Java uses two mechanisms to represent supported encodings: the initial mechanism was via String IDs. Later Java 1.4 introduced the type-safe Charset class. Note that the two mechanisms use different canonical names to represent the same encodings. Java 6 implementations are required to support only six encodings (US-ASCII, ISO-8859-1, UTF-8, UTF-16BE, UTF-16LE, UTF-16), but, in practice, they tend to support many more. Every platform has a default encoding which may differ.
If a standard Java API converts between byte and char data, there is a high probability of using the default encoding. Examples of such calls are as follows:
- String(byte[])
- String.getBytes()
- InputStreamReader(InputStream)
- OutputStreamWriter(OutputStream)
- Anything in FileReader or FileWriter
The problem with using the above calls is that you cannot predict whether data written on one machine will be read correctly on another even if you use the same application. An English Windows PC will use Windows-1252, a Russian Windows PC will use Windows-1251, and an Ubuntu machine will use UTF-8.
Using encoding methods like OutputStreamWriter(OutputStream, Charset) lets you set the encoding explicitly.
This property can be set programatically in a JVM as below:
System.setProperty("file.encoding", "UTF-8")

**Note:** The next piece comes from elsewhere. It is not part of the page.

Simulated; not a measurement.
{"formula": "LuC2", "space_group": "I4/mmm", "property": "relaxed structure and ground state", "method": {"name": "r²SCANh", "program": "dft", "in_general": "The crystal is relaxed with density functional theory in a plane-wave PAW code, using r²SCANh, a hybrid of r²SCAN with a tenth of exact exchange, with spin. DFT starts from a learned potential's guess (PET-MAD or PET-OMat) where that lies near the starting structure, and from the starting structure too where the guess goes far. A few collinear magnetic orders are tried wherever a moment survives, and the relaxation keeps the starting symmetry unless such an order lowers it. All this is at 0 K, for perfectly ordered crystals, without zero-point energy, spin–orbit coupling, a Hubbard U or long-range dispersion forces. Here r²SCAN relaxes each crystal first and searches its magnetic orders. r²SCANh then relaxes it again on a coarser k-mesh, and its energy is corrected to the usual mesh by the change that r²SCAN shows between the two. That leaves an error of about 2 meV per atom in an insulator, and up to 20 in a metal. Where both functionals give a crystal no moments and a gap of over 0.15 eV, and r²SCAN shows that the coarser mesh displaces its structure, that is corrected in the same way."}, "notes": ["r²SCANh began from r²SCAN's result, and ran on a coarser k-mesh. Its energy is corrected to the usual mesh by the change that r²SCAN shows between the two, which in a metal leaves it uncertain by 5 to 20 meV per atom."], "values": {"volume_Å3_per_atom": 12.74, "density_g_per_cm3": 8.64, "formation_energy_eV_per_atom": -0.295, "band_gap_eV": 0.0, "magnetic_order": "none"}, "structure": {"cell": {"a": 3.565, "c": 6.017}, "sites": [["Lu", "2a", 0, 0, 0], ["C", "4e", 0, 0, 0.3925]], "relaxed_in": "r²SCANh", "starting_structure": "a calculated one from the Materials Project", "before_relaxation": {"space_group": "I4/mmm", "cell": {"a": 3.566, "c": 6.058}, "sites": [["Lu", "2a", 0, 0, 0], ["C", "4e", 0, 0, 0.3921]]}}, "notes_on_the_results": {"notes": ["Relaxed LuC₂: space group I4/mmm, 3 atoms in the primitive cell, 12.74 Å³ per atom, 8.64 g/cm³", "Neighbours: Lu has 10 C (2 at 2.36 and 8 at 2.60 Å) and 4 Lu at 3.56 Å. C has 1 C at 1.29 Å and 5 Lu (1 at 2.36 and 4 at 2.60 Å).", "Formation energy: −0.295 eV per atom, from hcp Lu (space group P6_3/mmc, ferromagnetic in the lowest state that our search found in r²SCANh, unlike the real metal) and graphite (space group P6_3/mmc).", "Magnetism: no moments. No lower state with moments came from a search in r²SCAN.", "r²SCAN had relaxed the crystal to 12.70 Å³ per atom.", "Band gap (r²SCANh): none, so it is a metal."]}, "run_times": {"this_calculation": ["r²SCAN single point, 6 runs (3 atoms): from 3 s (600 k-points) to 7 s (5,488 k-points) on 4 vCPUs (AMD EPYC), summing to 32 s.", "r²SCAN relaxation (3 atoms, 972 k-points, 5 steps): 8 s on 4 vCPUs (AMD EPYC).", "r²SCAN relaxation (3 atoms, 5,488 k-points, 6 steps): 9 s on 16 vCPUs (AMD EPYC).", "r²SCANh relaxation (3 atoms, 600 k-points, 4 steps): 2.0 min on 16 vCPUs (AMD EPYC).", "Together these used 37 vCPU-minutes."]}}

The alternate way to set the default file.encoding is by specifying encoding type in runtime arguments as below:
java -Dfile.encoding=<ENCODING NAME> com.x.Main
To use a specific encoding in component JVM, the file.encoding property has to be specified in JVM_PARAMS under Runtime Arguments as shown above. Default file encoding will be used if file.encoding is not provided in component runtime arguments which varies depending on operating system.